AOC Brings Up Trump’s Sexual Assault Allegations After Racist Tweet


Rep. Alexandria Ocasio-Cortez is not only calling out Trump for his recent racist tweet but is reminding him – and the world – of his sexual assault allegations for good measure.

“Hey Mr. President, remember when you bragged about sexually assaulting women, talking about feeling their breasts and genitals, because ‘when you’re a star they let you do it?’ And then you imposed DOE policies to make it harder for sexual assault survivors to report an assault?” Ocasio-Cortez wrote in a tweet Tuesday, referring to the infamous 2005 Access Hollywood video that surfaced during the 2016 campaign in which Trump is heard saying he was able to grab women “by the p****” because he was famous. Trump later apologized referring to it as “locker room banter.”

Last weekend, Trump tweeted that congresswomen AOC,  Ilhan Omar, Ayanna Pressley, and Rashida Tlaib should all “go back and help fix the totally broken and crime-infested places from which they came.”

Though he doesn’t call them out by name, the four congresswomen of color felt the tweet was directed at them. However, all four congresswomen are U.S. citizens and all were born in the U.S. except for Omar who is originally from Somalia, from which she fled as a refugee to settle in the states.
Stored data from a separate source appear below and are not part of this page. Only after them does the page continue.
DFT results

- Cu₂MnZrTe₄ [Fmm2, no. 42]: DFT-HSE06 heat of formation -0.54 eV atom⁻¹
- ScGeSe3 [R-3]: PET-OMAD-S+D3(BJ) (machine-learned potential) heat of formation -0.95 eV atom⁻¹
- Pt₅Zn₃ [R3̄m, no. 166]: MS0 heat of formation -0.41 eV atom⁻¹
- Sc₂InC [R3m, no. 160]: r²SCAN+rVV10 heat of formation -0.70 eV atom⁻¹
- Mn₄CN [Fdd2, no. 43]: DFT (LDA) (remark: doubtful: it includes the strain energy of another functional's geometry) heat of formation -0.16 eV atom⁻¹
- Ta₃TiMo₂ [P4/mmm, no. 123]: MACE-MPA-0 (machine-learned potential) heat of formation -0.11 eV atom⁻¹
- NaSr2AcTe3Se [Pm]: MACE-MPA-0 (machine-learned potential) heat of formation -1.65 eV atom⁻¹
- AuPd2Sn [I-4m2]: mBEEF (remark: doubtful: it includes the strain energy of another functional's geometry) heat of formation -0.39 eV atom⁻¹
- ordered ZnSe₀.₅Te₀.₅ [P4/mmm, no. 123]: DFT (LDA) heat of formation -0.24 eV atom⁻¹
- ordered GaP₀.₈As₀.₂ [I4̄m2, no. 119]: DFT-PBEsol heat of formation -0.39 eV atom⁻¹
- NiAu₃ [I4/mmm, no. 139]: WC heat of formation 0.09 eV atom⁻¹
- AgHg₂GaTe₄ [I4̄2m, no. 121]: SG4 heat of formation -0.15 eV atom⁻¹
- BaPd₂ [P6/mmm, no. 191]: MS-B86bl heat of formation -0.42 eV atom⁻¹
- ordered Ga₀.₄Al₀.₆P₀.₆As₀.₄ [R3m, no. 160]: optB88-vdW (remark: doubtful: it includes the strain energy of another functional's geometry) heat of formation -0.56 eV atom⁻¹
- ordered Ag₅Si₀.₅Ge₀.₅ [Imm2, no. 44]: DFT-r2SCAN heat of formation 0.12 eV atom⁻¹
- Ti2TaB6 [P6/mmm]: r²SCAN-L heat of formation -0.93 eV atom⁻¹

CuAs2Se in P3m1, 2D slab, 1 layer; HSE06+D3(BJ); computed bandgap 0.00 eV
LaPo in Fm-3m; HSEsol; computed bandgap 0.00 eV
TaHf3Se4Te4 in Cm; r²SCAN+D3(BJ); computed bandgap 0.00 eV
Pd2TeSe6 in P-31m, (0001) surface, 19.4 Å film; MVS; computed bandgap 0.00 eV
SrPbCuO3 in C2/c; vdW-DF-cx (remark: doubtful: the cells may be in different spin or electronic states, so their differences needn't come from the stated change); computed bandgap 0.00 eV
Ti4C2GeSn in P-6m2; PBEsol; computed bandgap 0.00 eV
Al4Cr in I4/m; PBEsol+DMFT; computed bandgap 0.00 eV
YScZnIn in F-43m, (110) surface, 5.0 Å film; LDA; computed bandgap 0.00 eV
YKSiSe2S2 in P21; GW (G₀W₀@r²SCAN); computed bandgap 4.13 eV
Na4OI2 in I4/mmm, (100) surface, 6.9 Å film; PBEsol; computed bandgap 2.02 eV
Mn2TaHf(110) surface in P4/mmm, 4.3 Å film; PBEsol+DMFT; computed bandgap 0.00 eV
Hf2TiSnTe5S3 in Pm; HSE06+D3(BJ); computed bandgap 0.00 eV
InGaSe3 in C2/m, sheet, 2 layers; HSE06+D3(BJ); computed bandgap 1.73 eV
Co2PtSi2 in P4/mbm; HSE06; computed bandgap 0.00 eV
ordered InP0.4Sb0.6 in Imm2; HSE12s; computed bandgap 0.35 eV
Ir2AuZn3 in P2/m; r2SCAN; computed bandgap 0.00 eV
Zr2TiAl in Fm-3m; HSE06; computed bandgap 0.00 eV
In2Pd3As(100) surface in Cmc21, 17.4 Å film; r2SCAN; computed bandgap 0.00 eV
AgAuMn(110) surface in I4mm, 7.1 Å film; HSE06; computed bandgap 0.00 eV
Zn2HgS2Se(11-20) surface in P3m1, 7.9 Å film; HSE06; computed bandgap 2.43 eV
Ga4CoIrSc2(010) surface in Amm2, 4.1 Å film; HISS; computed bandgap 0.00 eV
ordered GeS1.5Te0.5, 2D slab; HSE12; computed bandgap 0.00 eV
In6Y, (100)-oriented film, about 10 Å thick; HSE06; computed bandgap 0.00 eV
Ag8SbAs2 in C2/m; HSEsol+SOC; computed bandgap 0.00 eV
CoSe2(001) surface in Fd-3m, 4.8 Å film; r2SCAN; computed bandgap 0.00 eV; vs experimental value: bulk CoSe2 (pyrite, Pa-3): band gap = 0 eV (a metal, no gap)
Ga3CuGd(100) surface in I4mm, 4.1 Å film; HSE06; computed bandgap 0.00 eV
SrCa3Au2P2 in Cm; evGW0@r²SCAN; computed bandgap 1.05 eV
Co3WTi4(110) surface in P4/mmm, 4.3 Å film; r²SCAN+rVV10; computed bandgap 0.00 eV
Heusler SnMnNi2; PBEsol; computed bandgap 0.00 eV
Ni5Ge, (100)-oriented film, about 11 Å thick, with Pt for the outermost Ni; LDA; computed bandgap 0.00 eV
Ca3WN3 in P63/m, (0001) surface, 5.0 Å film; HSE06; computed bandgap 0.00 eV
Ir3Se2Te4(110) surface in C2/m, 7.7 Å film; N12; computed bandgap 0.00 eV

DFT results

LiSc2Pt (Fm-3m) was studied in DFT (LDA) (remark: doubtful: it includes the strain energy of another functional's geometry), where its ΔHf equals -0.74 eV/atom.

Sn₂ZnNiMg₂ (R3m) was studied in DFT (LDA), where its DOS near EF (about ±0.2 eV) equals 0.375 states/eV per atom.

Within DFT (LDA), corundum-type In₂O₃ is found to have an atomic volume of 12.6 Å3/atom. Experiment gives it a volume of 12.61 Å³/atom (diffraction).

Within DFT (LDA), a neutral silicon-on-molybdenum antisite (SiMo) in ordered W₀.₅Mo₀.₅Si₂ (Cmmm) (calculated in a cell of 48 atoms) is found to have an avg. 1NN radial relaxation around the defect (+ outward, − inward) of 0.033 angstrom and a maximum atomic displacement in the host lattice of 0.046 angstrom.

the ordered ZnS₀.₅Te₀.₅ (112̄0) surface (P3m1) (6.1 Å thick film) was studied in DFT-PBE, where its CBM depth below vacuum equals 3.42 eV.

the Sn₂Pb₃S₅ (010) surface (C2/m) (4.2 Å thick film) was studied in DFT-PBEsol, where its computed smallest direct gap equals 1.648 eV.

Within HSE06@PBE, the (110) surface of LiAgF2 (I-42d) (7.3 Å film) is found to have a CBM depth below vacuum of 4.00 eV.

Within DFT (LDA), the hexagonal CdTe (101̄0) surface (P6₃mc) (11.8 Å thick film) is found to have a computed E_gap of 1.19 eV. Measurements on CdTe (P63mc) find a band gap of 1.47 eV (film, UV-Vis absorption).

Calculated properties

ReSbOF9 (space group P21/c) was studied in r2SCAN+rVV10, where its nearest neighbours (Re–O) equals 1.64 Å, its nearest neighbours (Re–F) equals 1.83 Å and its nearest neighbours (Sb–F) equals 1.86 Å.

Calculated properties

[ωB97M-V//ωB97X-D3(BJ)] vapor-phase conversion of HfCl4 and SiH(CH3)3 into HfHCl3 and SiCl(CH3)3 by exchange of ligands (remark: not checked against measurements): ΔrH(298 K) = 79.0 kJ mol⁻¹, molar Gibbs energy change on reaction at 100 °C and a pressure of 1 bar = 74.1 kJ mol⁻¹, molar Gibbs energy change on reaction at 200 °C and a pressure of 1 bar = 72.5 kJ mol⁻¹, molar Gibbs energy change on reaction at 300 °C and a pressure of 1 bar = 70.8 kJ mol⁻¹, molar Gibbs energy change on reaction at 400 °C and a pressure of 1 bar = 68.9 kJ mol⁻¹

In her tweet directed at Trump yesterday, AOC was referring to new rules unveiled by the Department of Education in November that narrowed the definition of sexual misconduct on college campuses. CNN reports that the definition of sexual harassment is now the “unwelcome conduct on the basis of sex that is so severe, pervasive and objectively offensive that it denies a person access to the school’s education program or activity.” The new policy is a departure from the Obama administration’s broader definition of sexual harassment as “unwelcome conduct of a sexual nature.”
Trump defended his racist tweet aimed at the congresswomen on Tuesday morning by tweeting that he doesn’t have a “racist bone” in his body. But once again, AOC wasn’t here for it. She fired back by saying, “You’re right, Mr. President — you don’t have a racist bone in your body. You have a racist mind in your head and a racist heart in your chest. That’s why you violate the rights of children and tell the Congresswoman who represents your home borough, to ‘go back to my country.'”
Speaking to reporters at the White House on Monday after claiming the tweet wasn’t racist, Trump said: “If you’re not happy here, then you can leave.” AOC then tweeted that she and those who also agree with his sentiments have no intention of doing that.
“Donald Trump has decided he does not want to be President of the United States. He does not want to be a President to those who disagree,” AOC writes in her tweet. “And he’d rather see most Americans leave than handle our nation’s enshrined tradition of dissent. But we don’t leave the things we love.”
In the wake of his tweet, #gobackwhereyoucamefrom began trending but it’s voices of power like AOC’s that shift the narrative away from his racist rhetoric.